### Your goal
Below are entries. Copy exactly the lines running from the line that holds "Q: What does SCAN" to the line that holds "TaAs2; C2/m; r²SCAN;", with both ends included.

Collected data entries

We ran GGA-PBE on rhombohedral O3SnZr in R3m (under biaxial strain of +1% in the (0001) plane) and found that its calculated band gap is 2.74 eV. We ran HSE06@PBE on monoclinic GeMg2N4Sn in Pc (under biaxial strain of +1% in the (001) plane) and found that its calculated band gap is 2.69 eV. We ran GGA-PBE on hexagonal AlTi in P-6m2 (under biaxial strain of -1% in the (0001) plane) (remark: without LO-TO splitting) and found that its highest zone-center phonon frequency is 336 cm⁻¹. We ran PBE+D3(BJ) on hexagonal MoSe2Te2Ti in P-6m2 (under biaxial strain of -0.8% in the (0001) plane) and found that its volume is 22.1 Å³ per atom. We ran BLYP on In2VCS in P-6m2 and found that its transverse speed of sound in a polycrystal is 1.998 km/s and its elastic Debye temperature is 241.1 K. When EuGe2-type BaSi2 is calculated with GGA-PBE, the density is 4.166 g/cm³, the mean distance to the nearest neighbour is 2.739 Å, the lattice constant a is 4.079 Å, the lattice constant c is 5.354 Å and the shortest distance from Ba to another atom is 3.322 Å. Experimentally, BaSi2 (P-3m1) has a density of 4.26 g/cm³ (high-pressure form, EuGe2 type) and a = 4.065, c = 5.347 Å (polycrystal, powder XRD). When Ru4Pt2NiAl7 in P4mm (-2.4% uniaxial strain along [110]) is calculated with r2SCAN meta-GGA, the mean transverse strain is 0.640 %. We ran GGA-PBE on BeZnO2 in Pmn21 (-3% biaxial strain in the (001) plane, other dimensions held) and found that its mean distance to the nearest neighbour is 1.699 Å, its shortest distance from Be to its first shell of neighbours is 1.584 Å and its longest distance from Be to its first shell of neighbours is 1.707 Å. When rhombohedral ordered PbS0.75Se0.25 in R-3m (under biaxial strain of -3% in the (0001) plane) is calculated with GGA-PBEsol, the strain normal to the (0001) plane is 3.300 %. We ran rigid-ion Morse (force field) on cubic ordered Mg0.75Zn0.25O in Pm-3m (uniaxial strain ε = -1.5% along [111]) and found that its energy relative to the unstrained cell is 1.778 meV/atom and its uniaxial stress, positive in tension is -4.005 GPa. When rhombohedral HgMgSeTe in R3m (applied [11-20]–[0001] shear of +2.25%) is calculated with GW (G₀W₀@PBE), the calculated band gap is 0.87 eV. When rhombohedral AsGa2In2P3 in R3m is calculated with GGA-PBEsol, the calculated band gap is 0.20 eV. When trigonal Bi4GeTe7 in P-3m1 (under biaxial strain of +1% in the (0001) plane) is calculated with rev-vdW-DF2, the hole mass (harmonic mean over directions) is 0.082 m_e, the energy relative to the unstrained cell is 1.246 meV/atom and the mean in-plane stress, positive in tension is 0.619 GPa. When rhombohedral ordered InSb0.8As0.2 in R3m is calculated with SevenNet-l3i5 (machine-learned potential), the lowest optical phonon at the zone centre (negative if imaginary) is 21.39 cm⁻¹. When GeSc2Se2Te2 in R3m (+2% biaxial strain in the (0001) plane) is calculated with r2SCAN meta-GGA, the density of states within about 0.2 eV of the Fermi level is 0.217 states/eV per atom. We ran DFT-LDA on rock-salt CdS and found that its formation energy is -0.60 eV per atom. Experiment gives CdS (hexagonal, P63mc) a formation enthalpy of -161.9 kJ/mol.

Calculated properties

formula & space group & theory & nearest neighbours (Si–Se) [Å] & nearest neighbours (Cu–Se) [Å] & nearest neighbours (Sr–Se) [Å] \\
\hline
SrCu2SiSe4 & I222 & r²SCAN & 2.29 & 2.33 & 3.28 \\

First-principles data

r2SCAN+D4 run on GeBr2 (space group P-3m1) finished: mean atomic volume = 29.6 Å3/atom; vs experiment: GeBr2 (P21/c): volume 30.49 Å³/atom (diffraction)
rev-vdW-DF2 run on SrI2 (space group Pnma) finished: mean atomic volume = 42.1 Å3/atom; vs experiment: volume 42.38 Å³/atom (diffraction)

==

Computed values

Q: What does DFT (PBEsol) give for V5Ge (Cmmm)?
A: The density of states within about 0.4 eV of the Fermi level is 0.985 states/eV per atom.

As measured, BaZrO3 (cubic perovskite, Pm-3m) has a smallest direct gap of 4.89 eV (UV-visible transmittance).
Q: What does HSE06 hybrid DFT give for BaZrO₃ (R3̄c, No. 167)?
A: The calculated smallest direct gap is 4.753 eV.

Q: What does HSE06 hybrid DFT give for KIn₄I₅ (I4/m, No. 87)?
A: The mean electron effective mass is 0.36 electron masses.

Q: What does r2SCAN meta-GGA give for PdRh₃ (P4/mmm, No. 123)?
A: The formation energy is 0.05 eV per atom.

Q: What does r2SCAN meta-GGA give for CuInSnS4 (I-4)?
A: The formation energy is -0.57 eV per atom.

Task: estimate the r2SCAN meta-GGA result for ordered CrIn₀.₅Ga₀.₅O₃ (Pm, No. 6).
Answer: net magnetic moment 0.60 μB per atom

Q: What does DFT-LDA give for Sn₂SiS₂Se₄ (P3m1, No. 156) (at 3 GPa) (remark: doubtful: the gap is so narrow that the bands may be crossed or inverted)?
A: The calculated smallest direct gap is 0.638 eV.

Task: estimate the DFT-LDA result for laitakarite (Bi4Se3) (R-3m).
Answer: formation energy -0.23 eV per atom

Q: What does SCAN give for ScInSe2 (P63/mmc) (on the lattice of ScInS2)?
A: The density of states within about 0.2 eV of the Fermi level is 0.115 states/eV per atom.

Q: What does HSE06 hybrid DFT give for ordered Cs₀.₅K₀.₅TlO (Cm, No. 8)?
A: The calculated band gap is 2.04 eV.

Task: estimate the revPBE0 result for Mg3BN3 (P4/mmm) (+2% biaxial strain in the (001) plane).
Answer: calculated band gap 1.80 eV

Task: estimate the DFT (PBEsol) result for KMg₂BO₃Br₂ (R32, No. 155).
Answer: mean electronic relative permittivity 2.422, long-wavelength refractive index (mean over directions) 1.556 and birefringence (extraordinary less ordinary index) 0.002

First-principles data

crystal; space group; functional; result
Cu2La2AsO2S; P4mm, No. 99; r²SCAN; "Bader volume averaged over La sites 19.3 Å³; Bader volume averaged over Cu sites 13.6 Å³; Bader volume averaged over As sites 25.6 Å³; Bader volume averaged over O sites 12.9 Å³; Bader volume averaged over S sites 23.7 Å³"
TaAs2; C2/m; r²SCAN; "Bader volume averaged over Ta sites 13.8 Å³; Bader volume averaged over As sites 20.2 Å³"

* * *

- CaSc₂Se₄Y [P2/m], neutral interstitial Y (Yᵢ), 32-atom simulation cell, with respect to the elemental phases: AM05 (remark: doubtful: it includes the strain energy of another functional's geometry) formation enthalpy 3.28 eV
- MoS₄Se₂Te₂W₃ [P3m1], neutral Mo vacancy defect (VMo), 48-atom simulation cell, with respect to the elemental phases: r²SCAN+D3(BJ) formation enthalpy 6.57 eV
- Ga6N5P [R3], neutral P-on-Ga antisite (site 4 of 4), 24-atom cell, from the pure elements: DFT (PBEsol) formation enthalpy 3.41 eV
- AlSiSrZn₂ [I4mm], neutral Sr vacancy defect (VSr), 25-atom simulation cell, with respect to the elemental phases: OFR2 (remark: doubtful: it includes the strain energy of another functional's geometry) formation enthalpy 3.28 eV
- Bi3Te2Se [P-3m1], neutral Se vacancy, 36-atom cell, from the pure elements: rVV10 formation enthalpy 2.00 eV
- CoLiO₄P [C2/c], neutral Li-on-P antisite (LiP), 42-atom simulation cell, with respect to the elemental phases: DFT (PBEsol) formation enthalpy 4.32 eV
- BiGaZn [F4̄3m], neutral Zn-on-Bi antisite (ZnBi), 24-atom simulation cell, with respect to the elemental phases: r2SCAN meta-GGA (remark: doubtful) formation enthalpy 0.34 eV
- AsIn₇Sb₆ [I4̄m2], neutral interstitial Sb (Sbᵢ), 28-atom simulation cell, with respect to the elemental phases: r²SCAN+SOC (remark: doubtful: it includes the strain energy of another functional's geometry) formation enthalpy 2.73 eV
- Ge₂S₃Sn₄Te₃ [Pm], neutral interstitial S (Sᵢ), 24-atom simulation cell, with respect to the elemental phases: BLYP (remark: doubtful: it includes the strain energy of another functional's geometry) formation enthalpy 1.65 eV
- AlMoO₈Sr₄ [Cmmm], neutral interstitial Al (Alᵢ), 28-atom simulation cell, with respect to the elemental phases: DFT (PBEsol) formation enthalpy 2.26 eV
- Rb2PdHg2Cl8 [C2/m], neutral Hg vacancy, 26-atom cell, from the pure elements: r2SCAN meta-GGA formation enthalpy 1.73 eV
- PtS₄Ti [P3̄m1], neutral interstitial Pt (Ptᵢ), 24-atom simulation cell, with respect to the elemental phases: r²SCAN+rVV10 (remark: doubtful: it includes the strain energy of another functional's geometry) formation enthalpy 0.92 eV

### Written solution
Q: What does SCAN give for ScInSe2 (P63/mmc) (on the lattice of ScInS2)?
A: The density of states within about 0.2 eV of the Fermi level is 0.115 states/eV per atom.

Q: What does HSE06 hybrid DFT give for ordered Cs₀.₅K₀.₅TlO (Cm, No. 8)?
A: The calculated band gap is 2.04 eV.

Task: estimate the revPBE0 result for Mg3BN3 (P4/mmm) (+2% biaxial strain in the (001) plane).
Answer: calculated band gap 1.80 eV

Task: estimate the DFT (PBEsol) result for KMg₂BO₃Br₂ (R32, No. 155).
Answer: mean electronic relative permittivity 2.422, long-wavelength refractive index (mean over directions) 1.556 and birefringence (extraordinary less ordinary index) 0.002

First-principles data

crystal; space group; functional; result
Cu2La2AsO2S; P4mm, No. 99; r²SCAN; "Bader volume averaged over La sites 19.3 Å³; Bader volume averaged over Cu sites 13.6 Å³; Bader volume averaged over As sites 25.6 Å³; Bader volume averaged over O sites 12.9 Å³; Bader volume averaged over S sites 23.7 Å³"
TaAs2; C2/m; r²SCAN; "Bader volume averaged over Ta sites 13.8 Å³; Bader volume averaged over As sites 20.2 Å³"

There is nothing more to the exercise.